*What is expected*.
List every survey measure or index that paragraph 21 of the text on manufacturing, services and domestic demand describes as being above or below the level of 50.

20 The slowdown in the world economy would place pressure on the externally traded sectors of
the economy, including manufacturing, particularly given the continuing resilience of the sterling
exchange rate. For some members, this sharpened the policy dilemma. At some point, private sector
domestic demand growth would need to slow to below trend. The longer this adjustment was
delayed, the greater it might need to be. It could also involve a sharp fall in the sterling exchange
rate.
21 In January, manufacturing output had fallen sharply, reflecting a fall in the output of the
electrical and optical equipment sector, while in February it had risen by only 0.1%. And the CIPS
manufacturing survey showed both output and orders falling sharply, to below 50 in both cases.
These figures might in themselves point to somewhat weaker GDP growth than had earlier been
expected. On the other hand, the business activity index for services, while also falling a little,
remained well above the neutral 50 level, as did the equivalent series for construction.
22 Expenditure-based data suggested a somewhat stronger picture. In recent years, the initial
output-based estimate of GDP has been subject to revision, generally in an upwards direction. In
contrast to the prospective weakening of external demand, final domestic demand continued to grow
strongly, and would be supported going forward by the public spending plans set out in the Budget.
The new figures for business investment growth in Q4 were even stronger than the estimates made
the previous month, and were consistent with continuing growth interrupted by a pause around the
start of 2000. The implications of this strength for future capital spending were less clear.

*Recorded information*.
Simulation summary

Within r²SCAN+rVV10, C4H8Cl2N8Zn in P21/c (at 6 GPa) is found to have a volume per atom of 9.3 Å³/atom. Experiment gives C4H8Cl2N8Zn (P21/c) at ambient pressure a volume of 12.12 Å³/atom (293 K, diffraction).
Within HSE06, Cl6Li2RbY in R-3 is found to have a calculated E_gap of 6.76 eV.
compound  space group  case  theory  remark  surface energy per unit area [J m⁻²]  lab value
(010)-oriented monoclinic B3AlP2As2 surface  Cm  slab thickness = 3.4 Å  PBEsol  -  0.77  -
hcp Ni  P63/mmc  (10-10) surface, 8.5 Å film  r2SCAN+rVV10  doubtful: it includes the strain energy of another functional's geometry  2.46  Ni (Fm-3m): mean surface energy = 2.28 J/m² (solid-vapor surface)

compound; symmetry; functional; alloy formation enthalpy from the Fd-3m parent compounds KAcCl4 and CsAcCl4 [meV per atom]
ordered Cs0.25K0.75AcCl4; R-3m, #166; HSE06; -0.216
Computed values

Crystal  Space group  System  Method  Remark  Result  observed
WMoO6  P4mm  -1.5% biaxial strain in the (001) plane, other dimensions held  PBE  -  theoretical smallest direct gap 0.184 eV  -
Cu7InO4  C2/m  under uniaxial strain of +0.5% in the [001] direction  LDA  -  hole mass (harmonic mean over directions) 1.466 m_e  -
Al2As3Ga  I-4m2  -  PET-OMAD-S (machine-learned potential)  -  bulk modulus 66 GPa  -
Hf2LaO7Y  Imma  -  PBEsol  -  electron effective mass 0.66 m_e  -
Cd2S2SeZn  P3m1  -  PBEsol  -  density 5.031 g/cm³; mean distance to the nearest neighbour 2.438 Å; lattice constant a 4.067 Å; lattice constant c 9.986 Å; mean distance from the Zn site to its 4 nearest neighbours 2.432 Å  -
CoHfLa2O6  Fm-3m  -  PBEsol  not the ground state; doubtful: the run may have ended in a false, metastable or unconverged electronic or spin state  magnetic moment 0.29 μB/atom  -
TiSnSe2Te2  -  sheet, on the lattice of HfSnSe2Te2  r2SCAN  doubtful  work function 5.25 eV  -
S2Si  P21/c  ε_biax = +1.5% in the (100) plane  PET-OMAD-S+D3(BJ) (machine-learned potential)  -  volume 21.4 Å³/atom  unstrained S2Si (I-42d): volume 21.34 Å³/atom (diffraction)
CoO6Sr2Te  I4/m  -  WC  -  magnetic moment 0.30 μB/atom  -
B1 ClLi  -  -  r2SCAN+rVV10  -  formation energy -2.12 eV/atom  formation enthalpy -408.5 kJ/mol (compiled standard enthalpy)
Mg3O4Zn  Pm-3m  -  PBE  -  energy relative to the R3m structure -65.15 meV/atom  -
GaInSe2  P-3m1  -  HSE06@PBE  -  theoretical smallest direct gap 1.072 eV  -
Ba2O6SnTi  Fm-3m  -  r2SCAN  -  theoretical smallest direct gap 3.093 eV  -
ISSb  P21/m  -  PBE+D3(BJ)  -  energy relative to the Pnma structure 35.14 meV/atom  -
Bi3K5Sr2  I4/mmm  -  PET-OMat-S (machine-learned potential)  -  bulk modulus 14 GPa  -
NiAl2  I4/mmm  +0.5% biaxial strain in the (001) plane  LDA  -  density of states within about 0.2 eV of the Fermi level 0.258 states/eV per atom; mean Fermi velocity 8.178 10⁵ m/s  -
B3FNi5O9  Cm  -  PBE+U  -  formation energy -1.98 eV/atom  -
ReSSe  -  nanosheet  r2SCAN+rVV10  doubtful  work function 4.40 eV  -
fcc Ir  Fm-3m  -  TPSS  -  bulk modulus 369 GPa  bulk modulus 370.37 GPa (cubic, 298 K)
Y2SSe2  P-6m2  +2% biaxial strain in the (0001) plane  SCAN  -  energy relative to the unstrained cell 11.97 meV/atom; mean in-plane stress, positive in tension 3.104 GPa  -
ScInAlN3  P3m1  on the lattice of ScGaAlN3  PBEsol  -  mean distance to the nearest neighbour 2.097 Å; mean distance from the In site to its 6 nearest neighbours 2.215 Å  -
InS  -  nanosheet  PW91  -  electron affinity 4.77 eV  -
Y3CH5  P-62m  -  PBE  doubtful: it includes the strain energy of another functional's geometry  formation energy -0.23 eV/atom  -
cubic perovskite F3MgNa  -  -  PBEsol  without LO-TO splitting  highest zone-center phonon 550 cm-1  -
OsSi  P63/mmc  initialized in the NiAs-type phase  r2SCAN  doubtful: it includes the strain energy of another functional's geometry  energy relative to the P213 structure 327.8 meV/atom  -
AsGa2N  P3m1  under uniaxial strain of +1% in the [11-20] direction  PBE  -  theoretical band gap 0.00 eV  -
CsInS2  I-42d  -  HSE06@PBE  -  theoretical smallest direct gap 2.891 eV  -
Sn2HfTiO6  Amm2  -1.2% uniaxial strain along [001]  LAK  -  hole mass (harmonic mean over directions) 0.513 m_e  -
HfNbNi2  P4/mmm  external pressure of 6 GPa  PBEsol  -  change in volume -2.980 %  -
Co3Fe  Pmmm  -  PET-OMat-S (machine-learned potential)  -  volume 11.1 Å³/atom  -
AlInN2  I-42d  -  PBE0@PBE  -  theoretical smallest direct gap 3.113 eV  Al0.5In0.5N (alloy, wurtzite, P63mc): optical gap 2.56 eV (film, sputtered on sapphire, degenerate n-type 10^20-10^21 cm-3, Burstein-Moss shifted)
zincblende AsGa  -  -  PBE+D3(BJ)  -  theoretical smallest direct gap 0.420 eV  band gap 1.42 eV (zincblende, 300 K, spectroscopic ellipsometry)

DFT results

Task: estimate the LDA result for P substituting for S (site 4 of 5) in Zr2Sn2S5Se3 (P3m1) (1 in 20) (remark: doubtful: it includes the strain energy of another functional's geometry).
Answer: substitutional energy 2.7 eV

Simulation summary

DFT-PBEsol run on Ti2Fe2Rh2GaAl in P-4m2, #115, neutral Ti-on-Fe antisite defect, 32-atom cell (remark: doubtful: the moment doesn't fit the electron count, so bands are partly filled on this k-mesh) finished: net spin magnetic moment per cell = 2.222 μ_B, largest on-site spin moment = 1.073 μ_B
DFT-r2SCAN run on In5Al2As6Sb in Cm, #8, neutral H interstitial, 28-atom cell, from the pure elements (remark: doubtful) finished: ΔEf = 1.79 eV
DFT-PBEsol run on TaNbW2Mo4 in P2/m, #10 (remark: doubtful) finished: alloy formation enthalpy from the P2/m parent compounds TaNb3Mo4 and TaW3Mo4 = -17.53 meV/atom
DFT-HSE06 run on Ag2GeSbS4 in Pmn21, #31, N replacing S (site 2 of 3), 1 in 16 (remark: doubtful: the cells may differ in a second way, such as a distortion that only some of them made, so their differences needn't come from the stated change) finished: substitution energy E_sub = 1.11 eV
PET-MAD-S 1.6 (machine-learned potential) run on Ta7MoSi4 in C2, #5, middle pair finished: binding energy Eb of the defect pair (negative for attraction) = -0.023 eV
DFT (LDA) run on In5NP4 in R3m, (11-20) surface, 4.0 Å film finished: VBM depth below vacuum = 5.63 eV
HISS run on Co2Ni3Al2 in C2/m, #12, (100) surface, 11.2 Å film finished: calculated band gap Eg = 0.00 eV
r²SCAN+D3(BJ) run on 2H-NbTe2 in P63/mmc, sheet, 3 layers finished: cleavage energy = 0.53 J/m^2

*Task result*.
- Output in the CIPS manufacturing survey
- Orders in the CIPS manufacturing survey
- The business activity index for services
- The equivalent series for construction